Potholes in Boyd St, Tweed Heads.
Potholes in Boyd St, Tweed Heads. John Gass /TWE300112hole

Fill the potholes to win

FORGET about stopping the boats. 

Anyone serious about wanting to win the next Federal election should adopt "fill the potholes" as their rallying cry - on the Northern Rivers at least.

A survey of 400 voters across the Page electorate, commissioned by the NRMA, found potholes, along with the Pacific Highway and widening some of our rural roads to be the top roads-related issues for voters.

The potholes and the road widening could prove tricky for our Federal MP and her Nationals challenger, with those issues traditionally falling to local and state governments.

However, as former US Speaker of the House of Representatives Tip O'Neill once famously noted, "all politics is local" and voters can be unforgiving of politicians who draw demarcation lines on what problems they will and will not address.

Page MP Janelle Saffin is currently on her annual teaching trip to Burma and could not be reached for comment.

However, Page Nationals candidate Kevin Hogan said he was not surprised by the result and a survey he had done in the Page electorate late last year also listed potholes among the biggest issues in the electorate.

"We started the Roads to Recovery program, which I think this government has continued, which gave money to local councils and we would be looking to maintain that," Mr Hogan said.

Mr Hogan agreed councils, many of which are struggling with their roads budgets, needed a stronger source of funding and backed the push by the Northern Rivers Regional Organisation for Councils for constitutional recognition.

However, he was less certain about the idea of councils receiving a share of GST funding, which is one of the key factors behind the push for constitutional recognition, noting the states would be loath to give up any of their own GST revenue.

"Local governments need a degree of certainty and a better funding model than they have now," he said.

The survey also confirmed the race for Page remained wide open with nearly half of voters conceding they had either not decided who to vote for or could change their minds between now and election day on September 14.

Unfortunately the company that did the poll for the NRMA - UMR Research - declined to release detailed results of who had come out ahead in the poll or the voting intentions of the 53% of respondents who said they had made their minds up.

An NRMA spokesman said the poll was a snapshot of public opinion "three or four" weeks ago and too much time had now passed.

Page was one of 10 electorates surveyed for the NRMA. The others were Parramatta, Robertson, Lindsay, Greenway, Eden-Monaro, Macquarie, Paterson, Reid, and New England.

That said, the poll remained a useful guide on issues relevant to the coming election.

Along with the push to fix potholes, the Pacific Highway, and to widen roads, the survey also found:

  • 90% of voters backed a suggestion the next government should get trucks off the road by increasing its investment in freight rail;
  • 85% agreed the entire $15bln a year fuel excise should be spent on roads, compared to current $3.5bln  currently being used to buy and lay bitumen.

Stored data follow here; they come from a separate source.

Within r²SCAN ΔSCF on r²SCAN+rVV10 geometries, a surface O atom (bonded to H and Si, and to Hf of the adsorbate; donating an H bond to O; level with the adsorbate-free surface's top heavy atom) beside the adsorbed product of the step O-Hf(NEtMe)3* + N2H4 → O-Hf(NEtMe)2(NHNH2)* + HNEtMe (earlier: Hf(NEtMe)4 binds at O-H and loses NEtMe as HNEtMe) on α-cristobalite SiO2 (101) with silanol number α_OH = 4.9 nm⁻² (single silanols) (coverage 0.61 per nm²) (remark: its lab check passed, but had no case like this; the product may have lower forms) is found to have an O 1s core-level binding energy (CLBE, from the surface's pre-adsorption vacuum level, aligned to one measured peak) of 538.52 eV, an O 1s CLS relative to the substrate component of 0.55 eV, an initial-state contribution to the substrate-referenced oxygen 1s binding-energy shift of 0.62 eV and a final-state contribution to the O 1s core-level shift relative to the substrate peak of -0.07 eV.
{"formula": "NbTiN3", "sg": "R-3", "xc": "r2SCAN meta-GGA", "theoretical density [g cm⁻³]": 5.49, "cohesive energy [eV/atom]": 6.32}
{"formula": "KOH (potassium hydroxide)", "sg": "R3m", "xc": "r2SCAN+rVV10", "theoretical density [g cm⁻³]": 2.18, "formation energy with respect to competing phases [meV per atom]": 56, "cohesive energy [eV/atom]": 3.46, "expt.": "KOH (P21/m): cohesive energy = 980.82 kJ/mol (enthalpy of atomisation at 298.15 K); KOH (α, P21/m): density = 2.12 g/cm³ (298 K)"}
{"formula": "Os2TiSi", "sg": "Fm-3m", "xc": "DFT (PBE)", "theoretical density [g cm⁻³]": 13.77, "cohesive energy [eV/atom]": 7.27, "density of states at the Fermi energy [per eV per atom]": 0.04}
{"formula": "RhSbAs", "sg": "P2_13", "xc": "DFT (PBE)", "theoretical density [g cm⁻³]": 8.23, "formation energy with respect to competing phases [meV per atom]": 153, "cohesive energy [eV/atom]": 4.14, "density of states at the Fermi energy [per eV per atom]": 0.65, "expt.": "RhSbAs (arsenopyrite, P21/c): density = 8.55 g/cm³ (298 K)"}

Computed values

Task: estimate the r2SCAN+D4 result for the (100) face of tetragonal Cs2CaCl2I2 [I4/mmm] (5.4 Å film).
Answer: VBM depth below vacuum 5.9 eV

Task: estimate the rev-vdW-DF2 result for the (101) face of tetragonal SrGaAlS4 [P4/nbm] (9.2 Å film) (remark: doubtful: the cell isn't fully relaxed).
Answer: VBM depth below vacuum 6.2 eV

Task: estimate the DFT (LDA) result for a 2D sheet of rhombohedral PbBi2Po4 [R-3m] (1 layer).
Answer: VBM depth below vacuum 4.7 eV

Q: What does HSE12s give for the (100) face of orthorhombic cobalt phosphosulfide [Pca21] (10.7 Å film)?
A: The VBM depth below vacuum is 5.7 eV.

Task: estimate the BEEF-vdW result for the (11-20) face of rhombohedral strontium hexafluorogermanate [R-3m] (7.1 Å film).
Answer: VBM depth below vacuum 9.8 eV

Q: What does DFT (LDA) give for the point defect Ga_Mn in a sheet of CaMnCl4 (1 in 6)?
A: The VBM depth below vacuum is 6.0 eV.

Q: What does DFT-PBEsol give for the (11-20) face of trigonal cesium hexafluoroplatinate(IV) [P-3m1] (9.3 Å film)?
A: The VBM depth below vacuum is 6.1 eV.

Task: estimate the DFT-PBEsol result for the (100) surface of Li2ZnSiS4 [I-4] (8.3 Å film).
Answer: VBM depth below vacuum 6.2 eV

NRMA Motoring & Services president Wendy Machin said the release of the poll came at the same time as the launch of the organisation's Seeing Red on Roads survey.

"We know that politicians take notice of mass community campaigns like Seeing Red on Roads and we know they pay extra special attention in an election year," Ms Machin said.

"That's why the NRMA is urging Page drivers to have their say again this year at mynrma.com.au/redflag. The polling shows roads that matter to voters, politicians vying for a vote this election know that roads matter and the NRMA will ensure your voice is heard."

The survey remains open until June 14.